This is one of a series of posts by me and Mark Matassa about the decline of the newspaper business and what that means for Seattle journalism. Mark kicked off the conversation at his blog, M&M.
I came away from "Journalism on the Brink? Can Digital Save It?" — last night's panel on the future of news — kind of depressed. Sponsored by the Online News Association and the University of Washington Department of Communication, the panel was understandably hopeful and starry-eyed about the future of journalism. But I left Kane Hall with the icky feeling that we are, in fact, losing something important with the demise of daily newspapers.
To be sure, it's an exciting time. Panelist Cory Bergman, a seasoned TV-grown guy who has been on the forefront of Web dissemination of news and innovation, is running MyBallard.com in the Seattle neighborhood where he lives while at the same time tackling the challenge of finding new business models for news for MSNBC.com on the Microsoft campus in Redmond. We're lucky he's around.
John Cook, a co-founding writer for TechFlash, the newish Seattle Web site allied with the Puget Sound Business Journal, continues to pioneer plugged-in niche journalism after a career in newspaper newsrooms.
Though I don't regard her as a reporter in the classic sense, Monica Guzman has been playing an important role at the Seattle Post-Intelligencer as a well-recognized face brokering news and buzz on The Big Blog. She's an advocate of journalists getting out from behind their bylines and engaging a public that today demands to know who's covering the news.
Cory Tolbert Haik, director of online content at The Seattle Times, knows a thing or two about how news can be covered on the Web, having moved here from New Orleans. She also sees in the traffic metrics what readers really value in online news — it happens, of course, to be the stuff that isn't really news — and uses that knowledge (though presumably not that knowledge alone) to guide her decisions as to what to highlight online.
These are smart people actively at work on effecting needed change in the news business. So why did this panel depress me?
It depressed me because the fifth panel member, Ross Reynolds, was the only one to sound warnings about where all this might take us. Reynolds is a longtime radio journalist and host of The Conversation talk show on public KUOW-FM (94.9) in Seattle. While some of the other panelists regarded the wall between news and advertising as an inconvenience or unnecessarily rigid, given the crisis surrounding the newspaper business model, Reynolds expressed concern about ensuring journalism can be practiced without influence from money, whether it's ad dollars or philanthropic dollars. He alone seemed to embrace the value of detachment journalism — so uncool in this day of wearing your opinion around your neck in the name of righteous forthrightness.

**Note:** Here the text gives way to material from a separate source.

{"formula": "Cs2NaRhF6", "sg": "Fm-3m", "case": "+4.5% biaxial strain in the (001) plane, other dimensions held", "xc": "r²SCAN50", "calculated VBM–CBM gap [eV]": 8.8}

Computed values

When NaCl-type AlN with Sc substituting 8.33% of the cations (stress-free, one quasi-random Al44Sc4N48 cell) is calculated with DFT (r2SCAN) (remark: the same calculation in r2SCAN+rVV10 missed its lab check), the energy relative to the wurtzite-type (B4) structure is 293.2 meV per formula unit.
When the Cl + Cr system (two neutral atoms in free space) (lowest electronic state found, spin-unrestricted) is calculated with scalar-relativistic r²SCAN, the net number of unpaired spins at a separation of 0.2 Å is 1, the net number of unpaired spins at a separation of 0.25 Å is 1, the net number of unpaired spins at a separation of 0.3 Å is 1, the net number of unpaired spins at a separation of 0.35 Å is 1, the net number of unpaired spins at a separation of 0.4 Å is 3 and the net number of unpaired spins at a separation of 0.45 Å is 1.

Someone from the audience of 141 people suggested that it might be time to revisit the actual definition of journalism before we reshape the way it's disseminated. Here's a definition I've tried to live by: News is what people want and ought to know. The flavor of most of the talk last night about the future of news reflected not so much the "ought." It was all about the Web's unprecedented ability to deliver information people "want." With the demise of the self-contained, omnibus printed newspaper, we're less likely to have a chance encounter with stuff we ought to know, or opinions we ought to hear. We'll only have time to zoom in on what we want to know, what we want to hear.
This is not to discount the awesome potential of a fully realized World Wide Web of information and expression. Long before most of these panel members came on the scene, I was pushing for innovation at a newspaper myself. But can't we find a way also to preserve the ethical framework and standards of verification that have served us well over the past 50 years or so?
Mark, you asked what I thought about this flurry of four public events in Seattle at which experts are discussing the future of journalism in light of the likely cessation of inked publication of the Seattle Post-Intelligencer. I think they are of varying value in getting the conversation going, but so far I've witnessed either celebration of change or grieving, but nothing that really assures me everything will be OK. Perhaps that will come tonight at the No News Is Bad News event.
I think my notion of quality journalism will survive just fine at the national and neighborhood levels, but I'm concerned about City Hall and Olympia. Writing for The New Republic, Paul Starr examines in detail how mainstream newspapers became cash cows powerful enough to wrangle sacred cows. His is the best overview I've read to date about the news crisis and its implications. It's called, "Goodbye to the Age of Newspapers (Hello to a New Era of Corruption)." Concludes Starr:
News coverage is not all that newspapers have given us. They have lent the public a powerful means of leverage over the state, and this leverage is now at risk. If we take seriously the notion of newspapers as a fourth estate or a fourth branch of government, the end of the age of newspapers implies a change in our political system itself. Newspapers have helped to control corrupt tendencies in both government and business. If we are to avoid a new era of corruption, we are going to have to summon that power in other ways. Our new technologies do not retire our old responsibilities.
You're right, the title of tonight's panel isn't quite right, though it's a stroke of marketing genius. Instead of "No News Is Bad News," it should be "Less News Is Bad News." We will have less and different news, and in many ways that's natural and good. But I do worry that a craft rooted in carefully evolved values will be lost in the process.